- Your instructions -
Which ASIC backends does the email thread about the SDMA queue buffer overflow name as correctly using the SDMA-specific variants?

AMD General

Greetings @Alex Deucher

Thanks for the ACK.  Waiting for the Reviewed-by:



> -----Original Message-----
> From: Alex Deucher <[email protected]>
> Sent: Thursday, May 28, 2026 3:06 PM
> To: Martin, Andrew <[email protected]>
> Cc: [email protected]
> Subject: Re: [PATCH v1] drm/amdkfd: Fix buffer overflow in SDMA queue
> checkpoint/restore on GFX11
>
> Caution: This message originated from an External Source. Use proper caution
> when opening attachments, clicking links, or responding.
>
>
> On Thu, May 28, 2026 at 1:34 PM Andrew Martin <[email protected]>
> wrote:
> >
> > The v11 MQD manager incorrectly assigned the CP-compute variants of
> > checkpoint_mqd/restore_mqd for KFD_MQD_TYPE_SDMA queues. These
> > functions use sizeof(struct v11_compute_mqd) (2048 bytes) instead of
> > sizeof(struct
> > v11_sdma_mqd) (512 bytes), causing a 1536-byte overflow.
> >
> > During CRIU checkpoint of an SDMA queue on Navi3x:
> > - checkpoint_mqd() reads 2048 bytes from a 512-byte SDMA MQD buffer,
> >   leaking 1536 bytes of adjacent GTT memory to userspace
> >
> > During CRIU restore:
> > - restore_mqd() writes 2048 bytes into a 512-byte SDMA MQD buffer,
> >   corrupting 1536 bytes of adjacent GTT memory (often the ring buffer
> >   or neighboring MQDs)
> >
> > This is a copy-paste regression unique to v11. All other ASIC backends
> > (cik, vi, v9, v10, v12) correctly use the SDMA-specific variants.
> >
> > Add checkpoint_mqd_sdma() and restore_mqd_sdma() functions that
> > properly handle the smaller v11_sdma_mqd structure, matching the
> > pattern used in other MQD managers.

- Supplied data -
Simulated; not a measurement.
{"formula": "K2Rh3S4", "space_group": "Fmmm", "property": "electric field gradients and quadrupole couplings", "method": {"name": "r²SCAN", "program": "dft", "known_error": "In our tests on 74 crystals, none a known magnet or with a U, 83 quadrupole couplings lay typically 10% from the measured ones, but small ones can be far off, and in four salts with nearly degenerate d orbitals Fe's Mössbauer splittings were mostly 1.6 to 3 times too large."}, "notes": ["The gradients are for atoms at rest. Vzz is the tensor's principal value of largest size. A coupling is the size of eQVzz/h, for the isotope's tabulated quadrupole moment Q (Stone, IAEA, INDC(NDS)-0833, 2021). A site's number counts its element's sites in the structure's order.", "The gradients are those of the magnetic state, whose order, uneven filling of the orbitals or slight distortion can give a site a gradient or an asymmetry that the structure's symmetry forbids. Where it makes a site's atoms differ, the largest is given. An NQR line leaves out the hyperfine field of that order, which would split it.", "The remaining notes are on the crystal's structure and ground state.", "r²SCAN can choose the wrong magnetic order, or give one to a crystal that really has none."], "caution": "Some of these results are doubtful; see the notes after them.", "values": {"sites": {"K": {"Vzz_1e21_V_per_m2": -0.89, "asymmetry": 0.1, "Vzz_axis": "along b (towards a neighbouring S)", "isotope": "39K", "quadrupole_coupling_size_MHz": 1.29, "highest_NQR_line_MHz": 0.647}, "Rh1": {"Vzz_1e21_V_per_m2": -5.55, "asymmetry": 0.32}, "Rh2": {"Vzz_1e21_V_per_m2": -4.71, "asymmetry": 0.97}, "S": {"Vzz_1e21_V_per_m2": -4.98, "asymmetry": 0.07, "isotope": "33S", "quadrupole_coupling_size_MHz": 8.35, "highest_NQR_line_MHz": 4.18}}}, "structure": {"cell": {"a": 5.949, "b": 10.24, "c": 13.308}, "sites": [["K", "8i", 0, 0, 0.3456], ["Rh", "4a", 0, 0, 0], ["Rh", "8e", 0.25, 0.25, 0], ["S", "16m", 0, 0.1663, 0.1189]], "relaxed_in": "r²SCAN", "starting_structure": "a calculated one from the Alexandria database"}, "ground_state": {"method": "r²SCAN", "program": "dft", "energy_above_hull_meV_per_atom": 17, "magnetic_order": "antiferromagnetic"}, "notes_on_the_results": {"notes": ["Where the asymmetry is near 1, Vzz's sign and axis say little.", "The remaining notes are on the crystal's structure and ground state.", "Calculated moments can open a gap as narrow as this crystal's in one that is really a metal, as r²SCAN's do in TaSe₂, though a real gap may also be wider.", "The ground state leaves out spin–orbit coupling, which is strong on Rh, and can change or remove the moments, and with them the order and any gap."]}, "run_times": {"this_property": ["r²SCAN single point with electric field gradients (18 atoms, 120 k-points, spin-polarised): 50 s on 16 vCPUs (Intel Xeon)."]}}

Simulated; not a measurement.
{"formula": "LiBaF3", "space_group": "Pm-3m", "property": "the electronic and static permittivities, Born charges and optical vibrations at Γ", "method": {"name": "the dielectric response, starting from the crystal as relaxed in revPBE+D3", "program": "our DFT code", "run_in": "revPBE+D3", "as_run": ["Our DFT code calculated the response to a field and the vibrations at Γ by perturbation theory in revPBE+D3, for the relaxed crystal."], "by_quantity": ["birefringence: revPBE+D3, of the electrons alone, at long wavelengths; in size", "refractive index: revPBE+D3, of the electrons alone, at long wavelengths"], "in_general": "Perturbation theory gives the electronic permittivity and, except in most magnets, the Born charges. Where it can't take the ground state's functional, another stands in. Harmonic vibrations give the ions' part. Against measurements, r²SCAN's electronic permittivity was typically 5% off (HSE06's 2%), at worst 31% high or 66% low, and the top frequency 3%. Across 120 crystals, r²SCAN's static permittivity was typically 4% off below 20, and 21% above. Our DFT code gives the electrons' response and force constants. A repeat uses VASP. Our own scripts take slopes where runs give only forces or Berry phases, impose symmetry and sum rules, find the modes, and apply Gonze and Lee's formulas."}, "notes": ["Our DFT code calculated the response to a field and the vibrations at Γ by perturbation theory in revPBE+D3, for the relaxed crystal."], "values": {"electronic_permittivity": 2.58, "static_permittivity": 17.3, "refractive_index": 1.606, "birefringence": 0, "lowest_optical_vibration_at_Γ_in_cm⁻¹": 115, "highest_vibration_at_Γ_without_the_longitudinal_shift_in_cm⁻¹": 361, "highest_vibration_at_Γ_with_the_longitudinal_shift_in_cm⁻¹": 481}, "structure": {"cell": {"a": 4.024}, "sites": [["Li", "1a", 0, 0, 0], ["Ba", "1b", 0.5, 0.5, 0.5], ["F", "3d", 0.5, 0, 0]], "relaxed_in": "revPBE+D3", "starting_structure": "a calculated one from the Materials Project"}, "notes_on_the_results": {"notes": ["Electronic permittivity ε∞, with the ions held: 2.58. Well below the gap and above the vibrations, the mean gives a refractive index of 1.606.", "Born charges in e, as means over directions: Li +1.05, Ba +2.76, F −1.27 (principal values −1.38, −1.38 and −1.04).", "Static permittivity, with the ions free and the cell held: 17.3. Of the 14.7 that the ions add to the mean, 13.3 comes from the vibration at 115 cm⁻¹ (kinetic energy 66% F and 31% Ba) and 1.31 from that at 361 cm⁻¹ (92% Li). The polar vibrations' mean frequency, weighted by what each adds and taken over inverse squares, is 120 cm⁻¹.", "Optical vibrations at Γ, without the longitudinal shift, in cm⁻¹: 115* (×3), 175 (×3), 319* (×3), 361* (×3). Those marked * are infrared-active. The lowest one's kinetic energy is 66% F and 31% Ba, and the highest one's 92% Li. With the field that a long polar wave brings, the highest frequency in any direction is 481 cm⁻¹, and that vibration's kinetic energy is 67% Li and 31% F."]}, "run_times": {"this_calculation": ["Our DFT code, revPBE+D3 DFPT Γ-point phonons, permittivity and Born charges with their ground state (5 atoms, 128 k-points, 128-point k-mesh for the density and further k-points of its own for the field's response): 5 s on 4 vCPUs (AMD EPYC)."]}}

- Completed task -
cik, vi, v9, v10, v12